Which, sadly, also led to data loss for some customers.
According to reports, this latest incident transpired after a DNS outage from CenturyLink, a company that provides DNS services to Microsoft. It suffered a software defect, which was reflected on the Azure cloud platform.
And it indirectly led to the deletion of live customer information due to a lack of human intervention.
CenturyLink is no stranger to controversies like these, as it seems to be experiencing DNS problems lately. It also suffered a DNS outage in December that reportedly affected emergency services, and actually sparked an FCC investigation.
All this, soon after its $34 billion acquisition of large network operator Level 3 in 2017.
As for Azure, a combination of DNS problems and automated scripts were to blame for this latest fiasco.
Microsoft apparently deleted a number of Transparent Data Encryption (TDE) databases in Azure, which held live customer information. TDE databases dynamically encrypt the information they store, and decrypting the data when customers access it.
Keeping the data encrypted at rest is done to prevent an intruder with access to the database from reading the information.
Azure users store their own encryption keys in Microsoft’s Key Vault encryption key management system, in a process that is called Bring Your Own Key (BYOK).
Redmond explain in letter sent to customers that a script that drops TDE database tables when their corresponding keys can no longer be accessed in the Key Vault, was at the center here.
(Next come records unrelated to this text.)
Calculated properties

CoSi₂(111) without adsorbates, its outer trilayer consisting of one Co plane between two Si planes, surface Si atom (bonded to 3 Co and 2 Si, and to Cl of the adsorbate; level with the adsorbate-free surface's top heavy atom; one of 2 alike) beside intact adsorbed InCl3, coverage 0.91 per nm² | PBEsol ΔSCF on r²SCAN+rVV10 geometries (remark: its lab check passed, but had no case like this; at best metastable, as a reacted form is lower) | Si 2p3/2 binding energy (referenced to the Fermi level, calibrated to one measured line): 99.84 eV | Si 2p3/2 core-level shift with respect to the substrate line: 0.26 eV
amorphous Si₃N₄ with surface densities of 4.3 NH₂ and 4.3 NH per nm², reaction NH2* + AcOH → OAc* + NH3 (AcOH = acetic acid), 1.16 nm² cell | ωB97M-V//r²SCAN+rVV10 (remark: r2SCAN+rVV10 missed its lab check on barriers; an unconfirmed saddle; its edge-sharing tetrahedra may be unusually reactive; one patch of a glass that a learned potential made; the slab has a lower form) | activation barrier from the adsorbed state: 0.78 eV | ΔE‡ relative to the separated reactants: -0.16 eV
the aqueous half-reaction [CuO(H2O)4]⁺ + H2O + H⁺ + e⁻ ⇌ [Cu(OH)(H2O)5]⁺ | PBE0-D3(BJ)/SMD//B3LYP-D4 with 12 explicit outer waters (remark: the method's mean absolute error on like measurements is 0.19 V) | standard redox potential (vs. SHE): 2.40 V
Pca2₁ HfO₂ with 6.25% Ni on cation sites, compensated by vacancies on 3.12% of O sites, stress-free, one quasi-random Hf30Ni2O62 cell, uniform polarization reversal with oxygen crossing the cation planes, through Pbcm | r²SCAN+rVV10 (remark: this method missed its lab check; real films switch at far lower fields) | intrinsic coercive field for forward switching, from the steepest slope of the energy path: 28.7 MV/cm | E_c (intrinsic, max. path slope, backward): 16.4 MV/cm
clean Cu(100) surface after uptake of 11.8 I atoms/nm², 1.01 nm² cell | r²SCAN+rVV10 (remark: a rebuilt layer, which a real surface needn't reach; from a provisional projection) | avg. ICOHP (Cu–Cu back bonds, intact), before modification, surface Cu binding 2 added I: -0.89 eV | post-modification mean ICOHP of surviving Cu-Cu back bonds at surface Cu bonded to 2 added I: -0.82 eV
Rh(CH2CHCH2)(CO)2 adsorbed on Si-terminated MnP-type RhSi(011) (axes b < a < c) | rev-vdW-DF2 | d(C–O) in the adsorbate: 1.18 Å
gas-phase dissociative electron attachment e⁻ + Ru(allyl)Br(CO) → Ru(allyl)(CO)⁻ + Br | B2GP-PLYP-D3(BJ)//ωB97X-D3(BJ) (remark: not checked against measurements; a ground state's spin is unsure) | 0 K thermochemical threshold energy: 2.22 eV
zircon (ZrSiO₄), O vacancy (VO), in its lowest form at each charge | DD-r²SCAN (remark: not checked against measurements) | defect relaxation volume for q = 0: -3.1 Å^3 | dE_f/dε for biaxial strain in the (001) plane, tension positive, q = 0: 41 meV/% | lowest slope of formation energy vs. tensile strain among defect orientations, uniaxial stress along [100], charge 0: 13 meV/% | dE_f/dε for uniaxial stress ∥ [100] (ε > 0 in tension, q = 0, max. over orientations): 26 meV/%
bare tetragonal W2N(001), of the β-Mo2N type, reaction SiMe3(NMe2) → C5H14NSi* + H* (by C-H scission, on the surface's metal atoms; SiMe3(NMe2) = (dimethylamino)trimethylsilane), 1.46 nm² cell, gas at 10 Pa | transition-state theory on optB88-vdW//r²SCAN+rVV10 (remark: r2SCAN+rVV10 missed its lab check on sticking probabilities; a structure isn't fully relaxed; its electronic state is in doubt; the slab has a lower form) | Arrhenius activation energy referenced to the adsorbed state at 250 °C: 0.48 eV | log k (base 10, k in s⁻¹) for the surface reaction from the adsorbed state at 250 °C: 7.6 | lg(k_rev/s⁻¹), T = 250 °C: -1.3 | log10 of the reactive sticking coefficient at 250 °C: 0.0
gas-phase reaction CoCp(CO) + Si(OH)(NH2)3 → CoH(OSi(NH2)3)Cp(CO), second reactant: a molecular model of a silanol on nitride; surface modeled: silicon nitride | PBE0-D3(BJ)//ωB97X-D3(BJ) (remark: not checked against measurements) | H(TS) − H(separated reactants) at 298 K on the triplet (S = 1) surface: 116.6 kJ mol⁻¹
amorphous indium-gallium oxide (1:5 In:Ga), Ga atom (neighbours O at 1.78, 1.81 and 1.87 Å; nearest metal Ga at 2.80 Å; 1.93 Å from the defect) at an O vacancy (charge +1; the missing O was bonded to 3 Ga; nearest metals Ga at 1.7 Å, Ga at 1.9 Å, Ga at 2.3 Å, In at 3.5 Å and Ga at 3.7 Å) | LAK on r²SCAN geometries (remark: a learned potential made the glass; this form is never the stable one in HSE06) | s-like net spin within the atom's PAW radius: 0.030 electrons | p contribution to the atom's net spin in its projector augmented-wave (PAW) sphere: 0.061 electrons | spin-up minus spin-down d occupation in the atom's PAW sphere: 0.018 electrons
NiSi [Pnma, orthorhombic], substitutional Cu on the Ni site (CuNi), rich limits set by the pure elements or spontaneous vacancies, ignoring other compounds | RPBE on r²SCAN geometries (remark: not checked against measurements) | defect formation energy of dissolved Cu, Ni-rich chemical potentials, bulk Cu reference: 1.31 eV | defect formation energy of dissolved Cu, Si-rich chemical potentials, bulk Cu reference: 0.38 eV
a-TiO₂ with an OH site density of 4.1 sites/nm², reaction Ru(EtCp)2 → Ru(EtCp)* + EtCp* (Ru(EtCp)2 = bis(ethylcyclopentadienyl)ruthenium), 1.46 nm² cell, gas at 10 Pa | transition-state theory on HSE06-D3(BJ)//r²SCAN+rVV10 (remark: r2SCAN+rVV10 missed its lab check on sticking probabilities; a higher saddle may lie on the way; one patch of a glass that a learned potential made; the saddle covers only part of the step; the saddle may be that of another motion; with estimated vibrations) | log k (base 10, k in s⁻¹) for the surface reaction from the adsorbed state at 250 °C: -20.6
elementary step HCO* + * → CH* + O* on Pt(111) | harmonic transition-state theory on r²SCAN+rVV10//rev-vdW-DF2 (remark: the same calculation in rev-vdW-DF2 missed its lab check on barriers) | base-10 logarithm of the forward reaction rate constant in s⁻¹ at 200 °C: -8.4 | base-10 logarithm of the forward reaction rate constant in s⁻¹ at 300 °C: -4.9 | base-10 logarithm of the forward reaction rate constant in s⁻¹ at 400 °C: -2.5 | log10(k_rev/s⁻¹) at 300 °C, per site at unit coverages: -3.4
Si(nPr)Cl3 adsorbed on amorphous HfO2 with 6.7 OH per nm², coverage 0.84 per nm², intact | r²SCAN+rVV10 (remark: one small patch, and a learned potential made the glass; at best metastable, as a reacted form is lower in r2SCAN+rVV10) | distortion energy of the surface on adsorption: 0.02 eV | E(adsorbate in adsorbed geometry) − E(relaxed free adsorbate): 0.02 eV | adsorbate-surface interaction energy relative to the deformed fragments: -0.96 eV | nonlocal correlation contribution to the adsorption energy (dispersion): -0.55 eV
P_Al defect in the topmost plane of the Al-terminated (100) surface of NiAl | RPBE on rescaled rev-vdW-DF2 geometries (remark: the same calculation in rev-vdW-DF2 missed its lab check on pure metals; the clean slab may be magnetic; metastable, as the impurity lies lower away from the site) | substitution energy of P for Al (P referenced to gas-phase PH₃ minus 3/2 H₂, Al to solid Al): 0.07 eV
fourth transition state in the aqueous cleavage of the Si-N bond of Si(NH2)3-N(SiH3)2 (a cluster model of silicon nitride) by HF with HCl, 3 further explicit waters, etchant at 1 mol/L, its parts already together, associative path; at this point: Si-F forms | B3LYP-D4/C-PCM | interatomic distance r(Si-N) for the bond to the departing group: 1.742 Å | absolute value of the imaginary frequency: 118 1/cm | silicon–fluorine separation along the forming bond: 2.615 Å | bond angle between the attacking and departing groups: 174 °
adsorbed Ir(CH₃C(O)CC(CH₃)O)(CO)₂ on the (211) surface of iridium | rev-vdW-DF2 (remark: some starts fell apart, so it may be short-lived) | maximum Ir-C bond length within the adsorbate: 2.16 Å
2 ML of pseudomorphic Al on Ru(0001) | RPBE (remark: the added element's arrangement is assumed) | vacuum work function: 3.86 eV
bare W(110), tetrakis(dimethylamido)hafnium adsorbed on a full inhibitor layer of butylphosphonic acid (bound by BuPO3H2 → PC4H10O3* + ½ H2; 5.4 per nm²), less one molecule per cell,, 1.48 nm² cell | r²SCAN+rVV10 (remark: not checked against measurements; the reference layer relaxed to a lower form) | E_ads of the molecule (negative = bound): -0.73 eV
Li interstitial in a-Ti₃₇Al₂₇C₃₆, relaxed from the largest voids, mean over sites | r2SCAN (remark: this method missed its lab check; a learned potential made the glass; single hops understate the barrier to diffusion) | lowest single-hop migration barrier: 0.95 eV | dissolution energy at the saddle point of the lowest-barrier hop, relative to bulk Li: 1.12 eV
clean molybdenum (110) surface, ordered monolayer of the thiol C8H18S (R-SH → RS* + ½ H2, R = octyl), 4.09 molecules per nm², 2 per cell | rev-vdW-DF2 | number of tail bonds in the gauche conformation: 0 per cell | average number of bonds to the surface: 3.5 per molecule | mean molecule–substrate sulfur–molybdenum bond distance: 2.52 Å
fragmentation of gaseous NiCl₂(AsH₃)⁺ to NiCl(AsH₃)⁺ and a neutral Cl atom | ωB97M-V//ωB97X-D3(BJ) (remark: not checked against measurements) | dissociation energy D_0: 1.91 eV
the reaction Al(N(CH3)2)(Me-amd)* → Al(N(CH3)2)* + Me-amd* on Al/Sc-terminated Al3Sc(111), Me-amd: N,N'-dimethylacetamidinate | RPBE//rev-vdW-DF2 (remark: DFT didn't follow the whole path) | E_TS − E_IS, with the adsorbed reactant as initial state: 1.31 eV
Sn-doped ZnO (P63mc, 2.78% of Zn sites substituted, 1.2×10²¹ cm⁻³), periodic array of neutral dopants, at the undoped r2SCAN lattice, no spin-orbit coupling | LAK on r²SCAN geometries (remark: not checked against measurements) | calculated average in-gap impurity band energy relative to the VBM: 1.67 eV | calculated offset from the valence band maximum to the bottom of the in-gap dopant band: 1.01 eV | calculated high-energy edge of the impurity band in the forbidden gap, measured from the top of the valence band: 1.82 eV | in-gap impurity band filling: 100 % | Sn-projected weight of the in-gap impurity band: 23 % | contribution of the atoms neighboring Sn to the in-gap impurity band: 41 %
aqueous cleavage of the Ge-O bond of GeH2(GeH3)-OH (a cluster model of germanium) by H2O2 (keeping its O-O bond), 3 further explicit waters, etchant at 1 mol/L, associative path | ωB97M-V/SMD//B3LYP-D4 (remark: this method missed its lab check) | ΔG‡ at 25 °C (maximum rise in G from the reactants or any prior minimum): 98.6 kJ mol⁻¹ | log10 of the reaction rate per bond in 1/s from the Eyring equation at 25 °C with 1 M etchant: -4.5 | log10 of the bimolecular Eyring rate constant per bond (L mol⁻¹ s⁻¹, 25 °C, dilute limit): -4.5
o-phase Hf₀.₅Zr₀.₅O₂ with W(001) top and bottom electrodes, mean line of the regular Hf atoms 3 to 5.5 Å from the metal in the orthorhombic Hf0.5Zr0.5O2 in a stack | PBEsol on r²SCAN geometries (remark: one small model of the interface; the frozen core made Hf's shifts 21% too large in test molecules) | site-to-site standard deviation of the initial-state Hf 4f binding energy shift: 0.29 eV
amorphous gallium zinc oxide (Ga:Zn = 1:5 in atomic ratio) with interstitial oxygen, mean over sites, Fermi level at the conduction band minimum, against ½O2 | DD-PBE0 (remark: a learned potential made the glass; not checked against measurements, and a related check on crystals missed) | E_form, charge state 0: 0.78 eV | E_form, charge state -2: -2.40 eV
Pb2ZrTiO6 [R3m], Si on O's site, on the 9b site with 1 Ti + 1 Zr neighbours at a mean 2.05 Å | DD-RSH-CAM | r_min(Si–O), charge state q = +4: 1.68 Å | Si off-site displacement, q = +4: 1.99 Å | r_min(Si–O), charge state q = +2: 1.66 Å | Si off-site displacement, q = +2: 1.40 Å | r_min(Si–Ti), charge state q = -2: 2.35 Å | Si off-site displacement, q = -2: 0.25 Å
[VO₂Cl₂]− in water, tetrahedral, singlet | ωB97M-V/SMD//B3LYP-D4 with no outer waters | highest occupied MO energy: -10.588 eV | LUMO energy (may be a diffuse state): -0.401 eV | solvation free energy (continuum model): -208.0 kJ mol⁻¹ | molecular dipole moment referenced to the center of mass: 2.31 D
gaseous ZrH2⁻, doublet, anion of: zirconium dihydride | B2GP-PLYP-D3(BJ)//ωB97X-D3(BJ) (remark: spin-contaminated) | quartet–doublet electronic energy gap (E_Q − E_D): 0.19 eV
wurtzite AlN with La on 25% of the cation sites, with the dopants filling whole columns along c, stress-free, Al36La12N48 cell | r2SCAN (remark: not checked against measurements) | a-axis lattice constant: 3.315 Å | lattice constant c: 5.283 Å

The company quickly restored the tables from a five-minute snapshot backup.
But this still meant that the transactions that customers had processed within five minutes of the table drop had to be dealt with manually.
Azure users can at least take comfort in the fact that Microsoft is offering multiple months of free Azure service for those affected.
Still, this serves as an example just how much can go wrong in the complicated cloud systems of today.